Table 2 Spatial relationship between effective factors and springs using EBF and GLM models

4.5 EBF Model

The spatial factor datasets were evaluated using EBFs to reveal the correlation between the existing springs and the individual spatial factors in the study area. Table 2 shows the estimated EBFs (belief, disbelief, uncertainty, Plausibility). According to Table 2, each class of the effective factors has a belief value which a higher belief value shows that the class has higher effect on the groundwater potential. For example, in the case of slope angle, 5–15° and 15–30° classes had the highest belief values (0.45, and 0.27).

4.6 Groundwater Potential Mapping (GPM)

The obtained cell values were then classified based on the natural break classification scheme (Pourghasemi and Beheshtirad 2014; Naghibi et al. 2015) into low, moderate, high, and very high potential groups (Fig. 4a–e) and Table 3).

Fig. 4
figure 4

Groundwater potential maps produced by BRT (a), CART (b), RF (c), GLM (d), and EBF (e) models

Table 3 The distribution of the spring potential values and areas with respect to the groundwater occurrence potential zones, success-rate and prediction-rate curves for GPMs

Based on the GSPMs of BRT, CART, RF, GLM, and EBF, low class of GPMs covered 48, 12, 40, 30, and 20 % of the study area, respectively, while the sum of high and very high classes for BRT, CART, RF, GLM, and EBF are 28, 52, 32, 40, and 51 %, respectively. So, it can be concluded that BRT represented the lowest value of area for high and very high, while CART and EBF had high values for these two classes.

4.7 Validation of Groundwater Potential Maps (VGPM)

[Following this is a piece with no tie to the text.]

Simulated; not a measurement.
{"formula": "CsInNpCl6", "space_group": "P312", "property": "Mössbauer parameters", "of": {"nucleus": "237Np"}, "method": {"name": "r²SCAN", "program": "dft", "known_error": "In our tests its isomer shifts missed 6 measured ones by 6 mm/s on average, of a range of 92."}, "notes": ["The parameters are for atoms at rest. They are calculated with harder PAW data than usual. Velocities are for the γ ray of 59.54 keV. They are calculated without the U, on the structure and in the magnetic order that r²SCAN+U gave. The coupling is eQVzz, for the ground level's tabulated quadrupole moment Q of +3886 mb (Stone, IAEA, INDC(NDS)-0833, 2021).", "The isomer shift is against NpAl₂, from the density at the nucleus by a straight line that is fitted to the measured shifts of 6 sites. So few sites, of which only one is in a metal, make the known error itself unsure. The one of Np(VI) was missed by 16 mm/s when it was left out of the fit. We haven't compared this nucleus's calculated couplings with measured ones.", "Spin–orbit coupling is left out, which can move the gradients at and beside In and Np. In our tests it moved some heavy elements' by next to nothing, and Bi's in Bi₂Se₃ by over half.", "The gradients are those of the magnetic state, whose order, uneven filling of the orbitals or slight distortion can give a site a gradient or an asymmetry that the structure's symmetry forbids.", "The remaining notes are on the crystal's structure and ground state.", "The ground state's moments on neptunium are the spins alone, without the orbital moments that spin–orbit coupling brings. The real moments on neptunium, and their order, may be quite different, or they may vanish.", "r²SCAN+U can choose the wrong magnetic order, or give one to a crystal that really has none."], "caution": "The crystal's structure or ground state is in some doubt; see the notes after the results.", "structure": {"cell": {"a": 7.794, "c": 6.885}, "sites": [["Cs", "1a", 0, 0, 0], ["In", "1d", "1/3", "2/3", 0.5], ["Np", "1f", "2/3", "1/3", 0.5], ["Cl", "6l", 0.397, 0.0495, 0.7162]], "relaxed_in": "r²SCAN+U (U = 1 eV on Np)", "starting_structure": "a calculated one from the Alexandria database"}, "values": {"sites": {"Np": {"isomer_shift_mm_per_s": -4, "quadrupole_coupling_mm_per_s": null}}}, "ground_state": {"method": "r²SCAN+U", "program": "dft", "energy_above_hull_meV_per_atom": 131, "magnetic_order": "ferromagnetic", "kind_of_order_is_decided_in_this_method": false}, "notes_on_the_results": {"notes": ["At Np the calculation gives a quadrupole coupling eQVzz of +8.65 mm/s, from Vzz = +4.42 along c and η = 0, with Vzz in 10²¹ V/m².", "No quadrupole coupling is given as a value, since the f shell may be partly filled, and this calculation can't be relied on for which of its orbitals are filled.", "No hyperfine field is given, since at Np it usually comes mostly from the 5f electrons' orbital moment, which needs spin–orbit coupling.", "The remaining notes are on the crystal's structure and ground state.", "The magnetic order is undecided, since the lowest states are too close to rank with confidence.", "The gap depends on the order: in r²SCAN+U and on the same k-points, another state, with opposed spins and no net moment, has a gap that is 0.08 eV wider.", "The electrons with a U may settle in several states, and this is the lowest that a search found in this cell."]}, "run_times": {"this_property": ["r²SCAN single point, 2 runs (9 atoms, spin-polarised): 46 s (36 k-points) and 92 s (150 k-points) on 4 vCPUs (Intel Xeon).", "r²SCAN single point with electric field gradients (9 atoms, 150 k-points, spin-polarised, 800 eV cutoff): 4.0 min on 4 vCPUs (Intel Xeon).", "Together these used 25 vCPU-minutes."]}}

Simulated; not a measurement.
{"formula": "Nb3WMn8", "space_group": "P3m1", "property": "magnetic ground state among collinear orders", "method": {"name": "r²SCAN", "program": "dft", "known_error": "On metals of V to Ni other than oxides and halides in our tests, it told rightly whether a magnet has a net moment or is an antiferromagnet in 82 of 96, made strong magnets' net moments 14% too large on average, and gave moments to 13 of 22 that have no magnetic order. Its competing phases and elements may have used any of our builds. Put on one zero, their energies agreed within 0.13 meV per atom in nine of ten, but about one magnetic run in fifty ended in another state."}, "notes": ["The moments are spins alone, and a site's is that within a sphere whose radius is about 0.4 of its atom's shortest bond.", "A label such as Nb1 counts that element's sites, in the structure's order.", "The values with spin–orbit coupling rest on a further run, with no atom moved and the spins started along c. All the others leave it out.", "Plain r²SCAN's moments in the antiferromagnetic metals that we tested were about right where the measured ones are large, but 1 to 2 μB too high where those are about 2 μB or less. Plain r²SCAN also gives moments, small or large, to many metals that have no magnetic order."], "caution": "Some of these results are doubtful; see the notes after them.", "structure": {"cell": {"a": 4.987, "c": 8.001}, "sites": [["Nb", "1a", 0, 0, 0], ["Nb", "1a", 0, 0, 0.3666], ["Nb", "1b", "1/3", "2/3", 0.5094], ["W", "1b", "1/3", "2/3", 0.8677], ["Mn", "1c", "2/3", "1/3", 0.4357], ["Mn", "1c", "2/3", "1/3", 0.9355], ["Mn", "3d", 0.4942, 0.5058, 0.1842], ["Mn", "3d", 0.8387, 0.1613, 0.6878]], "relaxed_in": "r²SCAN", "starting_structure": "a calculated one from the Alexandria database"}, "values": {"magnetic_order": "antiferromagnetic", "kind_of_order_is_decided_in_this_method": true, "net_moment_μB_per_formula_unit": 0.0, "site_moments_μB": {"Nb1": [0.06, -0.06], "Nb2": [0.03, -0.03], "W": [0.11, -0.11], "Mn1": [2.89, -2.89], "Mn2": [2.79, -2.79], "Mn3": [2.95, -2.95, 2.9, -2.9], "Mn4": [2.92, -2.92, 2.89, -2.89]}, "with_spin_orbit": {"sizes_of_spin_moments_μB": {"Mn": {"from": 2.78, "to": 2.94}}}, "without_it_on_the_same_k_points": {"sizes_of_spin_moments_μB": {"Mn": {"from": 2.79, "to": 2.95}}}, "list_of_orders": [{"order": "the ground state's order (spins opposed in 2/3 of the Mn3–Mn3 pairs at 2.39 Å, all of the Mn2–Mn4 pairs at 2.48 Å, all of the Mn1–Mn3 pairs at 2.50 Å and 1/3 of the Mn2–Mn3 pairs at 4.24 Å)", "energy_meV_per_magnetic_atom": -136}, {"order": "spins opposed in 2/3 of the Mn3–Mn3 pairs at 2.39 Å, 2/3 of the Mn2–Mn4 pairs at 2.48 Å, 2/3 of the Mn1–Mn3 pairs at 2.50 Å and 2/3 of the Mn2–Mn3 pairs at 4.24 Å", "energy_meV_per_magnetic_atom": -90}, {"order": "spins opposed in 2/3 of the Mn3–Mn3 pairs at 2.39 Å, 2/3 of the Mn2–Mn4 pairs at 2.48 Å, 2/3 of the Mn1–Mn3 pairs at 2.50 Å and 1/3 of the Mn2–Mn3 pairs at 4.24 Å", "energy_meV_per_magnetic_atom": -89}, {"order": "spins opposed in none of the Mn3–Mn3 pairs at 2.39 Å, all of the Mn2–Mn4 pairs at 2.48 Å, none of the Mn1–Mn3 pairs at 2.50 Å and all of the Mn2–Mn3 pairs at 4.24 Å", "energy_meV_per_magnetic_atom": 0}]}, "ground_state": {"method": "r²SCAN", "program": "dft", "energy_above_hull_meV_per_atom": 19}, "notes_on_the_results": {"notes": ["By their coarse meshes of k-points, the list's energies can be several meV off.", "Spins are opposed in 2/3 of the Mn3–Mn3 pairs at 2.41 Å and in 2/3 of the Mn4–Mn4 pairs at 2.41 Å.", "This is the lowest state found from 69 collinear starts. The list's distances and energies, per Mn, are from rougher runs with fewer k-points, on one structure close to the final one. With the two compared states relaxed and with the full k-points, this state lies 85 meV per Mn below the state that parallel spins led to. Some spins of a parallel start turned over by themselves, so there is no relaxed parallel state to compare with. The list leaves out further states, from −64 up.", "By our own fit to the orders' energies, the couplings compete. So a non-collinear order, which this search leaves out, may be lower.", "In its magnetic order, a distortion strains the crystal by up to 1.2% and shifts atoms by up to 0.08 Å, which is averaged out in the structure that is given."]}}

Table 3 represents the success-rate of five GPMs. The results show that values of area under the curve (AUC) for the five models vary from 0.692 to 0.975, indicating that all the models have a reasonable good prediction capability. The BRT model has the highest prediction capability (97.50 %), while the EBF model has lowest prediction capability (69.20 %). The other models with almost equal prediction capabilities are intermediate between the BRT and EBF models.

Table 3 depicts the results of prediction-rate for the implemented methods in groundwater potential mapping. According to the results, the AUC for prediction-rate ranges from 77.26 to 86.39 %. The CART, BRT, and RF techniques showed very good performance in groundwater potential mapping with the values of 86.39, 86.12, and 86.05 %, respectively, which shows close performance of these models. In contrast, The EBF and GLM models showed weak performance by the AUC values of 67.72, and 77.26 %, respectively.

5 Discussion

In this section, the results are discussed by two parts: (1) the performance of models and their characteristics, (2) the importance of variables in groundwater potential mapping and their relationship in each used model in the current study.

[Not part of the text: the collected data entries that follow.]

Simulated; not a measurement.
{"formula": "Ca2ZnSi2", "space_group": "C2/m", "property": "Bader charges", "method": {"name": "r²SCAN, with Bader's analysis of the density", "program": "our DFT code", "known_error": "In our tests on over 100 crystals, our DFT code's and VASP's mean charges of an element differed by 0.01 e in the median, and by about 0.3 e at most, in perchlorates, where our DFT code's match a calculation with all the electrons."}, "notes": ["Sites are numbered by element in the order of the structure's list, and are given only where an element's atoms differ by 0.05 e or more.", "A Bader charge is not an oxidation state: in a salt it's usually smaller, and in an alloy it also counts how the atoms share the space.", "Our own script averages the atoms' charges, and gives any maximum of the density on a bond between two like atoms of a non-metal or metalloid to those atoms.", "Electrons between the atoms, as in an electride, count as an atom's unless the density has a maximum there."], "caution": "The crystal's structure or ground state is in some doubt; see the notes after the results.", "structure": {"cell": {"a": 10.98, "b": 4.251, "c": 10.58, "beta": 116.2}, "sites": [["Ca", "4i", 0.1043, 0, 0.4053], ["Ca", "4i", 0.2879, 0, 0.846], ["Zn", "4i", 0.4378, 0, 0.1842], ["Si", "4i", 0.0382, 0, 0.9126], ["Si", "4i", 0.3915, 0, 0.3929]], "relaxed_in": "r²SCAN", "starting_structure": "a calculated one from the Alexandria database"}, "values": {"mean_charges_e": {"Ca": 1.37, "Zn": -0.4, "Si": -1.17}, "charges_of_unlike_sites_e": {"Ca1": 1.34, "Ca2": 1.4, "Si1": -0.96, "Si2": -1.38}, "mean_basin_volumes_Å3": {"Ca": 14.7, "Zn": 21.3, "Si": 30.1}}, "ground_state": {"method": "r²SCAN", "program": "our DFT code", "energy_above_hull_meV_per_atom": 57, "magnetic_order": "ferromagnetic"}, "notes_on_the_results": {"notes": ["The remaining notes are on the crystal's structure and ground state.", "DFT often gives a metal weak moments that the real one lacks, so this one's may not be real."]}, "run_times": {"this_property": ["Our DFT code, r²SCAN single point with Bader charges (10 atoms, 480 k-points, spin-polarised): 51 s on 16 vCPUs (AMD EPYC)."]}}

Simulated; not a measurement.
{"material": "RuO₂ on Cd₂SeTe(110)", "family": "semiconductors under one contact", "design": {"semiconductor": "Cd2SeTe", "face": "(110)", "contact": "RuO2"}, "name": "RuO₂ on Cd₂SeTe(110)", "semiconductor": "Cd2SeTe", "semiconductor_face": "(110)", "contact": "RuO2", "contact_structure": "rutile type", "contact_space_group": "P4_2/mnm", "spin": "none, so any magnetic order is left out", "terminating_element": null, "segregated_element": null, "method": "Periodic cells of alternating semiconductor and contact, each with two interfaces and its own orientation of the contact, which takes the strain. The learned potential PET-MAD chose each cell's endings and arrangement. Our DFT code then relaxed all but the semiconductor's middle in r²SCAN (PAW, 480 eV). A barrier joins r²SCAN's Fermi level to the bulk's HSE06 band edges through the electrostatic potential in that middle, with spin–orbit coupling in the valence edge. It and the interface energy are means of the cell's two interfaces. The interface energy is against the bulk semiconductor and the strained contact, whose strain energy is the learned potential's, at the chemical potentials given, which are in the middle of any range that is left free, and against the pure element for any added atoms. That with no reservoir has each cell at the potentials that favour it least, of those that the two crystals allow with the difference between the two mixed elements held as given. A relaxation has settled once its forces are under 0.12 eV/Å and the next step promises under 0.03 eV, or once they are under 0.35 eV/Å and two steps have gained under 0.03 eV.", "check_against_measurements": {"summary": "The calculated electron barriers were compared with 84 published values, for cleanly laid metals and a few silicides on 16 semiconductors, and their difference between two semiconductors under one contact was 0.42 eV off (root mean square), or 0.38 eV without two partly finished cases. Diamond, SiC, GaN and ZnO were then set aside, as their barriers had been 0.6 to 1.2 eV off in separate checks of changing the contact, and on the other eleven it was 0.30 eV off, against 0.58 eV for predicting none, with barriers that were 0.16 eV too low on average, and nearly 0.4 eV on ZnS, ZnTe and CdTe. 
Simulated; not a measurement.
{"formula": "NiPdSb", "space_group": "P4/nmm", "property": "orbital make-up of the electronic states", "method": {"name": "r²SCAN, with Löwdin's projections of the states", "program": "our DFT code", "known_error": "In our tests on 61 crystals, our DFT code and VASP agreed within 0.05 eV on a centre and 1 point on a share nine times in ten, but another choice of orbitals often changes a share by 10 to 60% of itself, and typically moves a centre by 0.1 eV, or by 0.3 for an early metal's d and 0.7 for a metal's p."}, "notes": ["Our DFT code projects the states on free atoms' orbitals, made orthogonal by Löwdin's method, and our own script averages over energy, so counts and shares are approximate.", "A shell's centre is the mean energy of the middle 80% of its filled states, over all its element's atoms, and its marks are the means around their 10% and 90% points. Its count includes its share of the bonds, so a formally empty shell has one too.", "Energies are from the Fermi level, and states are counted down to −12 eV, or −17 for Sb 5s and Sb 5p. A shell may have gaps between its marks, so its centre is a mean and needn't be a level. Weight in a distant band can pull a mark far out, and the centre too.", "Densities of states are of both spins, and are converged to about 5%, except beside narrow peaks and in dips. Those at the Fermi level are averaged over about 0.1 eV, so beside a steep edge they take in its tail.", "The rest of the states lies in shells that aren't named, such as most elements' outer s, or in no orbital, as between the atoms. Most metals' empty p shells aren't projected on, so their neighbours' counts and shares take in part of that weight.", "These states are calculated without spin–orbit coupling, which would split Sb 5p."], "values": {"filled_shells": {"Ni 3d": {"electrons_per_atom": 8.9, "centre_eV": -1.99, "lower_mark_eV": -3.9, "upper_mark_eV": -0.9}, "Pd 4d": {"electrons_per_atom": 9.4, "centre_eV": -3.28, "lower_mark_eV": -5.1, "upper_mark_eV": -1.4}, "Sb 5s": {"electrons_per_atom": 1.6, "centre_eV": -10.27, "lower_mark_eV": -11.6, "upper_mark_eV": -3.5}, "Sb 5p": {"electrons_per_atom": 3.4, "centre_eV": -4.38, "lower_mark_eV": -6.4, "upper_mark_eV": -1.0}}, "states_at_the_fermi_level_per_eV_per_atom": 0.67, "mean_states_per_eV_per_atom_in_ranges_from_the_fermi_level": {"−1.5 to 0 eV": 1.13, "−0.3 to 0 eV": 0.57, "0 to 0.3 eV": 0.63, "0 to 1.5 eV": 0.44}, "shares_at_the_fermi_level_percent": {"Ni 3d": 40, "Sb 5p": 29, "Pd 4d": 18, "Sb 5s": 3, "the rest": 9}, "states_at_the_fermi_level_per_eV_per_atom_of_its_element": {"Ni 3d": 0.81, "Pd 4d": 0.36, "Sb 5s": 0.067, "Sb 5p": 0.59}}, "structure": {"origin_choice": 2, "cell": {"a": 3.975, "c": 6.186}, "sites": [["Ni", "2a", 0.75, 0.25, 0], ["Pd", "2c", 0.25, 0.25, 0.3021], ["Sb", "2c", 0.25, 0.25, 0.7373]], "relaxed_in": "r²SCAN", "starting_structure": "a calculated one from the Alexandria database"}, "ground_state": {"method": "r²SCAN", "program": "our DFT code", "energy_above_hull_meV_per_atom": 47, "magnetic_order": "none"}, "notes_on_the_results": {"notes": ["Within 1.5 eV of the Fermi level the density of states, per eV and atom and averaged over about 0.1 eV, is highest (2.96) at −1.30 eV. It stays above half of that from −2.33 to −1.07 eV, which reaches beyond those 1.5 eV. Within 1.5 eV of the Fermi level it is lowest (0.30) at the upper end of that range."]}, "run_times": {"this_property": ["Our DFT code, r²SCAN single point with density of states (6 atoms, 486 k-points, 3,179-point k-mesh for the density of states): 34 s on 4 vCPUs (AMD EPYC)."]}}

5.1 The Performance of Models and Their Comparison

BRT models are able to select relevant variables, fit accurate functions and automatically identify and model interactions, giving sometimes substantial predictive advantage over methods such as GLM and GAM (Generalized Additive Models). A growing body of literature quantifies this difference in performance (Elith et al. 2006; Leathwick et al. 2006; Moisen et al. 2006; Vorpahl et al. 2012). Efficient variable selection means that large suites of candidate variables will be handled well than in GLM or GAM developed with stepwise selection.

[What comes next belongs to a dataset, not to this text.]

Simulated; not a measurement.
{"formula": "EuGa2Al2", "space_group": "I4/mmm", "property": "relaxed structure and formation energy", "method": {"name": "r²SCAN", "program": "dft", "known_error": "On alloys and other crystals with few anions or none in our tests, it missed measured formation enthalpies by 0.05 eV per atom and volumes by 1.5% on average. Its competing phases and elements may have used one too. Put on one zero, their energies agreed within 0.13 meV per atom in nine of ten, but about one magnetic run in fifty ended in another state."}, "notes": ["A learned potential took the relaxation's first steps, and DFT finished it. No distortion of lower symmetry was looked for, except any that an order of spins or orbitals brings, so the crystal may be unstable against one.", "The hull is built from a list of measured and predicted phases of these elements, in the same method. Most of those were relaxed by a learned potential and then loosely by DFT, which in a few left the potential's cell as it was.", "The states at the Fermi level are averaged over about 0.1 eV.", "Our list of phases has no other structure of this formula, so none was compared.", "r²SCAN puts Eu's filled 4f levels too high, which narrows the gap of a compound of divalent Eu or closes it, and its volume can be 5% too small.", "r²SCAN can choose the wrong magnetic order in a metal."], "values": {"formation_energy_eV_per_atom": -0.487, "energy_above_hull_meV_per_atom": 0, "cohesive_energy_eV_per_atom": 3.5, "band_gap_eV": 0.0, "states_at_fermi_level_per_eV_per_atom": 0.29, "unenhanced_sommerfeld_coefficient_mJ_per_K2_per_mol_of_atoms": 0.69, "density_g_per_cm3": 5.75, "volume_Å3_per_atom": 19.95, "magnetic_order": "ferromagnetic", "kind_of_order_is_decided_in_this_method": true, "net_moment_μB_per_formula_unit": 7.04, "dimensions_of_bonding": 3, "is_polar": false, "nearest_neighbours_Å": {"Ga–Ga": 2.49, "Ga–Al": 2.6, "Eu–Ga": 3.27}, "neighbours": {"Eu": "8 Ga at 3.27 Å and 8 Al at 3.47 Å", "Ga": "1 Ga at 2.49 Å, 4 Al at 2.60 Å and 4 Eu at 3.27 Å", "Al": "4 Ga at 2.60 Å, 4 Al at 3.02 Å and 4 Eu at 3.47 Å [distorted cuboctahedron]"}, "lowest_mixture_of_other_formulas": [{"formula": "EuGaAl3", "space_group": "I4mm", "share_of_atoms": 0.667, "formation_energy_eV_per_atom": -0.407, "structure_is_by_analogy": true}, {"formula": "EuGa4", "space_group": "I4/mmm", "share_of_atoms": 0.333, "formation_energy_eV_per_atom": -0.504, "structure_is_from": "the Materials Project"}], "energy_above_that_mixture_meV_per_atom": -48}, "measured": ["The measured magnetic order is antiferromagnetic, in a cycloidal pattern, at 1.5 K, by neutron diffraction, on a powder (Vibhakar et al., arXiv:2304.07903, 2023).", "The measured Néel temperature is 19.5 K, by neutron diffraction, on a single crystal (Moya et al., arXiv:2110.11935, 2021).", "The measured direction of the moments is in the basal plane, in a cycloid, at 1.5 K, by neutron diffraction, on a powder (Vibhakar et al., arXiv:2304.07903, 2023).", "A real order can be non-collinear, or repeat over a longer distance than any of the few arrangements that are calculated.", "Measured: saturation moment per atom 1.4 μB (tetragonal ordered BaAl4-type, Al on 4d and Ga on 4e, single crystal, 1.8 K, magnetisation isotherms up to 7 T)."], "structure": {"cell": {"a": 4.275, "c": 10.918}, "sites": [["Eu", "2a", 0, 0, 0], ["Ga", "4e", 0, 0, 0.3861], ["Al", "4d", 0, 0.5, 0.25]], "relaxed_in": "r²SCAN", "before_relaxation": {"source": "a calculated one from the Materials Project", "space_group": "I4/mmm", "cell": {"a": 4.272, "c": 10.961}, "sites": [["Eu", "2a", 0, 0, 0], ["Ga", "4e", 0, 0, 0.3859], ["Al", "4d", 0, 0.5, 0.25]]}}, "notes_on_the_results": {"notes": ["The formation energy is relative to distorted bcc Eu (antiferromagnetic in r²SCAN), α-Ga and fcc Al.", "The relaxed crystal is itself among the listed phases, one from the Materials Project, and the Materials Project or the COD lists a sample in its space group.", "Its electrons could fill whole bands, but these overlap the next by at least 0.73 eV."]}, "run_times": {"relaxation_and_ground_state": ["r²SCAN single point, 7 runs (spin-polarised): from 6 s (5 atoms, 128 k-points) to 16 s (5 atoms, 1,024 k-points) on 4 vCPUs (AMD EPYC), summing to 78 s.", "r²SCAN single point, 4 runs (spin-polarised): from 9 s (10 atoms, 288 k-points, light settings) to 25 s (20 atoms, 256 k-points) on 16 vCPUs (AMD EPYC), summing to 57 s.", "r²SCAN relaxation (5 atoms, 400 k-points, spin-polarised, 5 steps): 11 s on 4 vCPUs (AMD EPYC).", "r²SCAN relaxation, 2 runs (10 atoms, spin-polarised, 4 steps): 10 s (196 k-points) and 13 s (512 k-points) on 16 vCPUs (AMD EPYC).", "r²SCAN single point with band energies (5 atoms, 1,024 k-points, bands at 199 k-points, spin-polarised): 11 s on 16 vCPUs (AMD EPYC).", "Together these used 30 vCPU-minutes."]}}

According to the results, RF method had better performance than a GLM which is common with some researches in other fields, including wildfire, landslide susceptibility mapping, and ecology studies (Peters et al. 2007; Oliveira et al. 2012; Vorpahl et al. 2013). According to Ozdemir (2011b), GLM or LR showed poor estimator for groundwater potential mapping. Also, the results of Nampak et al. (2014) showed that EBF model had better results than GLM but both, they had prediction rates of less than 78 %.

In their final form, BRT model included a smaller number of variables selected from the original dataset of 14 (eight variables), while CART, EBF, GLM, and RF included all 14 variables. Other authors also stated that a parsimonious model would be more stable and easier to generalize (Catry et al. 2009; Vilar et al. 2010), particularly at a broad spatial scale.

5.2 The Importance of Variables in GPMs and Their Relationship

According to the results of three machine learning methods, altitude, distance from faults, SPI, and fault density had the highest importance in groundwater potential mapping. However, the results of Pourtaghi and Pourghasemi (2014) showed that the conditioning factors such as slope aspect, altitude, plan curvature, and lithology affect the LR function positively. So, the importance of variables in groundwater potential mapping is considerably affected by the method used in a research and properties of study area. In other words, different geological, topographical, and climatic conditions of an area change the priority of the effective factors in groundwater potential mapping. For example, in a semi-flat watershed, altitude may not be as important as in a mountainous watershed. Also, precision of the models and their accuracy affect the importance of effective factors in groundwater potential mapping which is seen according to the current studies’ results.

According to the results, there was direct relationship between LS, TWI, and fault density and degree of belief that means groundwater potential increase when the value of these factors increased. On the other hand, results showed inverse relationship between altitude, distance from rivers, distance from faults, and river density and degree of belief. A growing body of literature determines the relationship between groundwater conditioning factors and potential (Oh et al. 2011; Naghibi et al. 2015). The result of Ozdemir (2011b) showed that the elevation and slope-related factors had a negative correlation with groundwater potential, whereas other factors (TWI, river density, and lineament-related factors) show a positive correlation. The results of Naghibi et al. (2015) showed that TWI had direct relationship, while altitude, slope angle, distance to faults, and profile curvature had inverse relationship with groundwater potential.

6 Conclusions

This study presented an application of three different machine learning models, bivariate, and multivariate models in groundwater potential mapping in Beheshtabad Watershed, Chaharmahal-e-Bakhtiari Province, Iran. According to results, three machine learning techniques used in the current study had very good results in groundwater potential mapping. The AUC of prediction-rates for machine learning techniques were approximately 86 %. But, bivariate and multivariate models used in this study had weaker performance in groundwater potential mapping with AUC values of 67, and 77 %, respectively. The GPMs produced from this study could therefore assist planners and engineers during development and water resource planning. The results of such studies determine areas with high groundwater potential which can be used for exploitation. On the other hand, susceptible areas with low groundwater potential are determined. Planners can apply conservation plans such as flood spreading in these areas. In the final form of models, BRT included a smaller number of variables selected from the original set of 14 (8 variables), while CART, EBF, GLM, and RF included all 14 variables and can be generalized easier. Also, it was concluded from the results that altitude, distance from faults, SPI, and fault density had the highest importance in groundwater potential mapping.

The result obtained in this study may provide technical support to government agencies, as well as private sectors for groundwater exploration and assessment in Iran. The proposed methods provided rapid, accurate, and cost effective results. Furthermore, the analysis may be transferable to other watersheds with similar topographic and hydro-geological characteristics.